The Real Value of Data Observability

In this special guest feature, Andy Petrella, CPO and founder of Kensu, points out that as application observability became a central element for DevOps teams, data observability is set to follow the same path and help data teams to lower maintenance costs, scale up value creation from data, and maintain trust in it. Andy is the author of the first O’Reilly book about Data Observability: “Fundamentals of Data Observability,.” Kensu is a data observability solution provider that helps data teams trust what they deliver and create more value from data.

The role of data has profoundly changed within organizations. Over the last few years, data moved from being an asset to being the core fabric of organizations. Industries heavily rely on data usage to recommend or create products and improve the user experience. Ultimately, data became a critical factor, and data issues can directly impact an organization’s competitiveness, revenue, and, thus, survival.

In parallel, this new paradigm is also affecting the structure of the data teams. In order to leverage as much as possible the data they have, companies have heavily invested in data teams and sequenced the value chain with specific roles, such as data scientists and data engineers. This structure aims to improve the data team’s overall performance by clearly defining who, on the one hand, are the data producers building pipelines and who, on the other hand, are the data consumers creating models and reports consuming the data. The drawback of this approach is that silos inherently appear, creating communication and ownership issues.

As both data incidents and silos within data teams have kept growing, data observability, which is in the Innovation Trigger phase on the 2022 Gartner Hype Cycle for Emerging Tech, has emerged as a new solution category. Going beyond data quality, data observability monitors data in and out of the applications that process it. Therefore, it provides data teams with accurate and real-time insights, including:

  • Metadata (Schema)
  • Metrics (e.g., standard deviation, mean)
  • Data lineage
  • Application version
  • Pipeline name

Troubleshoot data incidents

These capabilities allow data teams to troubleshoot data-related incidents faster and prevent them from propagating. In any industry where data is critical, this is a game-changer in improving data reliability. For instance, in the banking sector, detecting missing values before it impacts the reporting dashboard used by hundreds of employees is critical to the decision-making process and the trust users have in the insights they receive.

Enhance data team efficiency

In addition to better managing data issues, data observability also has a role to play in the working dynamics of the data teams.

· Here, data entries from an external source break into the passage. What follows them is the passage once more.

Simulation summary

the reaction AlFI3* → AlFI2* + I* on Al/Ir-terminated IrAl(110) by rev-vdW-DF2 (remark: this method missed its lab check; a bond is so stretched that an adsorbate may be little more than its pieces; the saddle has no imaginary mode on a rigid slab; the barrier may be too low, as DFT didn't follow the whole path) -> ETS − EIS, with the adsorbed reactant as initial state 0.03 eV
splitting of chemisorbed AlBrCl2 into adsorbed AlBrCl and a chlorine adatom on Al-terminated Al3Ta(110) by r²SCAN+rVV10//rev-vdW-DF2 (remark: the same calculation in rev-vdW-DF2 missed its lab check) -> ETS − EIS, with the adsorbed reactant as initial state 0.59 eV, TS energy vs. gas-phase reactant -1.90 eV
decomposition of adsorbed SiI3OCH(CH2N(CH3)2)(CH3) to adsorbed SiI2OCH(CH2N(CH3)2)(CH3) and adsorbed I over the Ni/Si-terminated (111) surface of NiSi by r²SCAN+rVV10//rev-vdW-DF2 (remark: the same calculation in rev-vdW-DF2 missed its lab check; it probably has a faster way to split) -> ETS − EIS, with the adsorbed reactant as initial state 0.38 eV, TS energy vs. gas-phase reactant -1.61 eV
SiCl4(ads) → SiCl3(ads) + Cl(ads) on the Mo(110) surface by rev-vdW-DF2 (remark: this method missed its lab check; the saddle is mainly another motion than the bond's breaking; further bonds break past the saddle) -> ETS − EIS, with the adsorbed reactant as initial state 0.05 eV, TS energy vs. gas-phase reactant -0.62 eV
SiCl2(ads) → SiCl(ads) + Cl(ads) on the Ir(111) surface by optB88-vdW//rev-vdW-DF2 (remark: the same calculation in rev-vdW-DF2 missed its lab check) -> ETS − EIS, with the adsorbed reactant as initial state 0.20 eV, TS energy vs. gas-phase reactant -3.24 eV
the reaction SiH3N(CH3)2* → N(CH3)2* + SiH3* on W(110) by RPBE//rev-vdW-DF2 (remark: it probably has a faster way to split) -> ETS − EIS, with the adsorbed reactant as initial state 0.44 eV, TS energy vs. gas-phase reactant -1.61 eV
reaction C2H2* → 2 CH* on Mo/N-terminated β-Mo2N(001) by optB88-vdW//rev-vdW-DF2 (remark: the same calculation in rev-vdW-DF2 missed its lab check) -> ETS − EIS, with the adsorbed reactant as initial state 1.56 eV, TS energy vs. gas-phase reactant -1.09 eV
reaction Ru(dmbd)(CO)3* → Ru(dmbd)(CO)2* + CO* on Ru(10-15), dmbd: 2,3-dimethylbutadiene by rev-vdW-DF2 (remark: this method missed its lab check; it probably has a faster way to split) -> ETS − EIS, with the adsorbed reactant as initial state 0.36 eV, TS energy vs. gas-phase reactant -3.75 eV
reaction Ti(CH3)(Cp)* → Ti(Cp)* + CH3* on Si-terminated C49-TiSi2(021) (axes a < c < b) by optB88-vdW//rev-vdW-DF2 (remark: the same calculation in rev-vdW-DF2 missed its lab check) -> ETS − EIS, with the adsorbed reactant as initial state 0.32 eV
splitting of N2H4* into 2 NH2* on the rhodium (111) facet bearing an acetylacetonate (acac) adlayer of 1.3 ligands per nm², 1.57 nm² cell, acac: acetylacetonate by r²SCAN+rVV10//rev-vdW-DF2 (remark: the same calculation in rev-vdW-DF2 missed its lab check on clean surfaces' barriers; the slab's lower magnetic state isn't used) -> ETS − EIS, with the adsorbed reactant as initial state 0.61 eV, reverse Ea relative to isolated adsorbed products 1.84 eV
decomposition of adsorbed Al(acac)I2 to adsorbed Al(acac)I plus one I adatom on the Al/Co termination of CoAl(110), acac: acetylacetonate by rev-vdW-DF2 (remark: this method missed its lab check; an adsorbate has partly split; the barrier may be far too high, as the path may not begin at the reactant's lowest pose) -> ETS − EIS, with the adsorbed reactant as initial state 1.00 eV
Ta(HCl)NCl* → TaNCl* + HCl* on the N-terminated ε-TaN(10-11) surface by r²SCAN+rVV10//rev-vdW-DF2 (remark: the same calculation in rev-vdW-DF2 missed its lab check; a reactant or product has no intact minimum) -> ETS − EIS, with the adsorbed reactant as initial state 0.40 eV
the reaction Ti(N(CH3)2)* → Ti(CH3NCH2)* + H* on N/Ti-terminated TiN(100) by RPBE//rev-vdW-DF2 (remark: the barrier may be too low, as DFT didn't follow the whole path; the top lies below the separated reactants or products) -> ETS − EIS, with the adsorbed reactant as initial state 0.46 eV
splitting of chemisorbed CH2CCH2 into adsorbed CH2CCH and a hydrogen adatom on Si-terminated NiSi2(111) by RPBE//rev-vdW-DF2 -> ETS − EIS, with the adsorbed reactant as initial state 1.63 eV, TS energy vs. gas-phase reactant 0.46 eV
the reaction H2O* → OH* + H* on Si-terminated NbSi2(10-12) by optB88-vdW//rev-vdW-DF2 (remark: the same calculation in rev-vdW-DF2 missed its lab check; a lower path, on which other bonds change too, may exist) -> ETS − EIS, with the adsorbed reactant as initial state 0.65 eV, TS energy vs. gas-phase reactant 0.18 eV
CH3N_ads → CH2N_ads + H_ads on aluminum-terminated theta-phase CuAl2(001) by rev-vdW-DF2 (remark: this method missed its lab check) -> ETS − EIS, with the adsorbed reactant as initial state 1.35 eV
DFT results

Q: What does MACE-MPA-0+D3(BJ) (machine-learned potential) give for the neutral Te vacancy (3-fold site) in Sb2SeTe2 (R3m) (supercell size: 35 atoms, reference: pure elements)?
A: The E_form is 1.3 eV.

Q: What does PBE give for PtNiSi2 (P4mm)?
A: The E_form is -0.5 eV per atom.

Q: What does HSE06 give for a (0001)-oriented film of Ba3GaN3 (~8 Å thick, indexed on the ordered crystal's axes, outermost Ga replaced by In)?
A: The CBM depth below vacuum is 2.1 eV.

Q: What does PET-MAD-S 1.6 (machine-learned potential) give for AgGaSeS (I212121)?
A: The atomic volume is 23 Å^3/atom.

Task: estimate the PBEsol result for the (0001) surface plane of C40 CrSi2 (4.2 Å slab) (remark: doubtful: it includes the strain energy of another functional's geometry).
Answer: γ_surf 2.4 J m-2

Q: What does PBE give for the (001) surface plane of diamond-cubic Ge (H-terminated 10.0 Å slab)?
A: The CBM depth below vacuum is 3.6 eV.

Q: What does PBE give for LiCuIn4 (I422)?
A: The electronic density of states near the Fermi level (within about 0.2 eV) is 0.417 states/eV per atom.

Task: estimate the PBE result for the (10-10) surface of TaCu (R-3m) (4.8 Å film).
Answer: work function 4.3 eV

Task: estimate the r2SCAN+rVV10 result for the (11-20) surface of NbSiC2 (R3m) (9.6 Å film).
Answer: work function 4.0 eV

Experimentally, bulk AlN (adamantine, P63mc) has a band gap of 6.2 eV (300 K).
Task: estimate the r2SCAN+D3(BJ) result for the (10-10) surface of wurtzite AlN (P63mc) (13.6 Å film).
Answer: computed Eg (direct) 3.340 eV

Task: estimate the PBE result for Cd2Zn5O7 (R3m).
Answer: computed ε(lowest unoccupied) − ε(highest occupied) 0.026 eV

In the lab, HfTiO4 (orthorhombic, Pbcn) shows an optical gap of 3.42 eV (nanostructure, nanocrystalline sputtered film, allowed indirect transition, optical transmission).
Q: What does PBEsol give for the (110) surface plane of HfTiO4 (Pmc21) (7.1 Å slab)?
A: The computed Eg is 3.5 eV.

Measurements on Ir2ZnB2 (I4/mmm) find a volume of 11.08 Å³/atom (diffraction).
Task: estimate the PET-OMat-S (machine-learned potential) result for Ir2ZnB2 (I4/mmm).
Answer: atomic volume 11 Å^3/atom

Task: estimate the PBE result for the (100) surface plane of TaNbN (P4/nmm) (6.2 Å slab) (remark: doubtful: it includes the strain energy of another functional's geometry).
Answer: γ_surf 2.4 J m-2

Q: What does PBE+D4 give for Cd substituting for Al (site 1 of 4) in CuAl7 (C2/m) (1 in 21)?
A: The substitution energy E_sub is 0.8 eV.

Task: estimate the PBE result for the (110) surface plane of zinc blende SiGe (F-43m) (H-terminated 7.8 Å slab).
Answer: computed Eg (direct) 1.301 eV

Q: What does r2SCAN give for Sn2Pb3SSe4 (Cm)?
A: The computed largest energy gap near the Fermi level is 0.273 eV and the computed ε(lowest unoccupied) − ε(highest occupied) is 0.273 eV.

Task: estimate the SevenNet-0 (machine-learned potential) result for Ni3In2Bi2 (C2/m).
Answer: atomic volume 20 Å^3/atom

Q: What does rev-vdW-DF2 give for a 2D slab of TiAsI (P3m1) (2-layer slab)?
A: The computed Eg is 0.2 eV.

Task: estimate the PBE0@PBE result for the (010) surface plane of YF3 (Pnma) (6.9 Å slab).
Answer: VBM depth below vacuum 11.3 eV

Q: What does RPBE give for an In dopant on a Cd site (site 3 of 3) in Cd3ZnS2Se2 (Pm) (1-in-12 replacement)?
A: The computed largest energy gap near the Fermi level is 0.711 eV and the computed ε(lowest unoccupied) − ε(highest occupied) is 0.000 eV.

Q: What does GFN1-xTB (tight binding) give for a neutral F interstitial defect in TiMoS2Se2 (P3m1) (24 atoms per supercell)?
A: The electronic density of states near the Fermi level (within about 0.4 eV) is 0.623 states/eV per atom.

Task: estimate the PBE+D3(BJ) result for a 2D slab of CuSnO2 (P4mm) (3-layer slab) (remark: doubtful).
Answer: electronic density of states near the Fermi level (within about 0.2 eV) 0.382 states/eV per atom

Task: estimate the LDA result for Zr substituting for Ti in tetragonal PbTiO3 (P4mm) (1 in 6) (remark: doubtful: it includes the strain energy of another functional's geometry).
Answer: substitution energy E_sub -0.6 eV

As it offers more visibility about data usage and incidents, it puts into the hands of the data teams the information required to communicate better and clearly define responsibilities. For instance, data engineers and scientists can more easily define SLAs once they have a good understanding of the data. Chief Data Officers should consider this benefit as significant as the capability to handle data issues more effectively. Indeed, they should pay attention to communication and trust when building the data value chain, which is at the core of the organization’s value proposition.

As application observability became a central element for DevOps teams, data observability is set to follow the same path and help data teams to lower maintenance costs, scale up value creation from data, and maintain trust in it.